Some media experts and (let’s face it, virtually all) consumers are applauding Google and Apple’s moves to protect and enhance the online user experience by weeding out obnoxious ad interruptions.
People are fed up with crappy web experiences. They’re tired of companies tracking their behaviour. They’re tired of obtrusive ads getting in their way. And, they’re tired of worrying about the possibility of hackers delivering malware through fake ads.
However, Google and Apple aren’t the first to intervene and block dreaded advertising experiences. According to the Interactive Advertising Bureau, about 26 percent of web visitors have already handled this on their own by installing plugins that block trackers and ads. And, about 10 percent have installed ad and tracking blockers on their smartphones.
So, what does this mean for hoteliers who depend on digital advertising for reaching new audiences and recapturing abandoned reservations with retargeting ads?
It’s time to adjust.
These ad blockers will definitely have a rippling impact on the hotel industry, but your advertising can still succeed if you follow these guidelines:
1. Understand your ad formats…. and where they run
Reach out to your media buying team and make sure you understand the type of ads that will run for your property and which networks/sites they run on.
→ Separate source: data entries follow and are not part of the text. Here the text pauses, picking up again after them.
Q: What does DFT-HSE06 give for V_O in ordered Mg0.5Cd0.5O (Cm) (at (0.31, 0, 0.46), Wyckoff 2a) (remark: further charges may be stable)?
A: The ε(+2/0) − Ev is 1.31 eV and the Ec − ε(+2/0) is 1.11 eV.

Task: estimate the DFT-HSE06 result for the (La_Hf + W_Hf) complex in m-hafnia.
Answer: ε(−1/−2) − Ev 5.03 eV and Ec − ε(−1/−2) 0.66 eV

Q: What does DFT-HSE06 give for Co_V in CaBi6V4O20 (P-1) (crystallographic site 2i, (x, y, z) = (0.34, 0.38, 0.25))?
A: The ε(+1/0) − Ev is 0.30 eV, the Ec − ε(+1/0) is 3.68 eV, the ε(0/−1) − Ev is 0.66 eV, the Ec − ε(0/−1) is 3.32 eV, the ε(−1/−2) − Ev is 1.56 eV and the Ec − ε(−1/−2) is 2.42 eV.

Q: What does DFT-HSE06 give for Sr on In's site in SrIn2Se4 (Fddd) (site 32h at 0.09 0.0 0.95) (remark: further charges may be stable)?
A: The ε(0/−1) − Ev is 0.60 eV and the Ec − ε(0/−1) is 1.95 eV.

Calculated properties

At the rVV10 level, C22H19NOSe in No. 1 (under an applied pressure of 2 GPa) (remark: doubtful: the cell isn't fully relaxed; without LO-TO splitting) shows a highest Γ-point phonon frequency of 3144 cm-1.

At the MACE-MPA-0 (machine-learned potential) level, InGaAl10N10As2 in P1 (+3% uniaxial strain along [100], other dimensions held) shows a strain energy of 8.422 meV per atom and a uniaxial tensile stress (negative in compression) of 6.912 GPa.

At the SCAN0 level, TiZrAg2Y2S8 in No. 12 shows a computed VBM–CBM gap of 2.02 eV.

At the MACE-MPA-0 (machine-learned potential) level, PtZnLa2O6 in No. 12 shows a lowest optical-branch frequency at the BZ center (negative for an imaginary mode) of 84.93 cm-1.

According to Google’s announcement, the type of ads they will block in the next version of Chrome are autoplay videos, pop-up ads and ads that cover most of the page.
In recent years, Apple has become more and more concerned with their consumers and privacy. In fact, Apple’s CEO Tim Cook has lashed out at internet companies that collect user data, calling it an attack on privacy. The upcoming version of Safari will not block ads. Instead, it will block a user’s browsing data from third-party tracking tools that specialise in sharing audience data with other parties. This will make it harder for hotels to access audience data and leverage the intelligence to shape future marketing campaigns, create retargeting ads, and personalise marketing campaigns. From here on… essentially, any company that doesn’t have a direct relationship with the consumer will be at a disadvantage.
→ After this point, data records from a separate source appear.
Formula, Space group, Method, Heat of formation [eV per atom], measured
La36W5AsO72, P-1, r2SCAN meta-GGA, -3.44, -
hexagonal Ca₃SiO₅, P6₃mc, r2SCAN meta-GGA, -3.27, Ca3SiO5 (phase not stated): formation enthalpy = -2931 kJ/mol (298 K)
orthorhombic Ca₃H₅Cl, Cmcm, r2SCAN meta-GGA, -1.01, -
Cu3Au-type La₃In, Pm3̄m, DFT (PBEsol), -0.33, -
orthorhombic intermetallic Ca₃Ga₂Sn₂, Immm, r2SCAN meta-GGA, -0.68, -
orthorhombic intermetallic Ag₄ZnGa, Pnma, r2SCAN meta-GGA, -0.04, -
sudburyite (PdSb), P63/mmc, r2SCAN+rVV10, -0.43, -
trigonal FeGaTeO₆, P3̄1c, r2SCANh, -1.52, -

2. Are you paying for blocked ads?
Work with your media buying team to track the success of your PPC and digital ad campaigns.
Are your hotel ads published and actually seen? Or, are they being published (incurring costs), then blocked by the end user’s browser?
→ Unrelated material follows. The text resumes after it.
{"formula": "interstitial O at the asymmetric 70° grain boundary (10 -6 -4 1)/(8 -6 -2 -9) in hcp Ru", "case": "site ranked 11 of 137 from the most stable by a learned potential, 0.99 solute atoms per nm²", "xc": "DFT (PBEsol)", "remark": "not checked against measurements", "segregation energy vs. lowest-energy bulk site in Ru (E_seg < 0: bound) [eV]": -2.24}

Compound & Symmetry & System & Theory & Step in an electron's potential energy across the fault (going towards the cation face) [eV] \\
\hline
GaP & No. 216 & coherent twin interface on the (111) plane, twinned by rotation, not reflection, normal strain −3%, stress held constant and its work counted & PBEsol on r²SCAN geometries & -0.008 \\
CdS & P63mc & I1 stacking fault on (0001), under 2% tensile biaxial strain in the plane & LDA on r²SCAN geometries & -0.052 \\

This will require testing and having the ability to pivot and replace these blocked ads with replacements that are more user-friendly. Plus, if you find that many of your ads are being blocked within Chrome and Safari, it’s time to up your game and think of new ways to grab your hotel audience’s attention.
3. Commit to quality
These radical moves by Google and Apple are meant to keep out the worst of the worst, while giving quality ads more screen time and less noise to cut through. Hotels now have to be accountable for creating advertising campaigns that are helpful, entertaining and stimulate dialogue with consumers… rather than just self-indulgently interrupting them.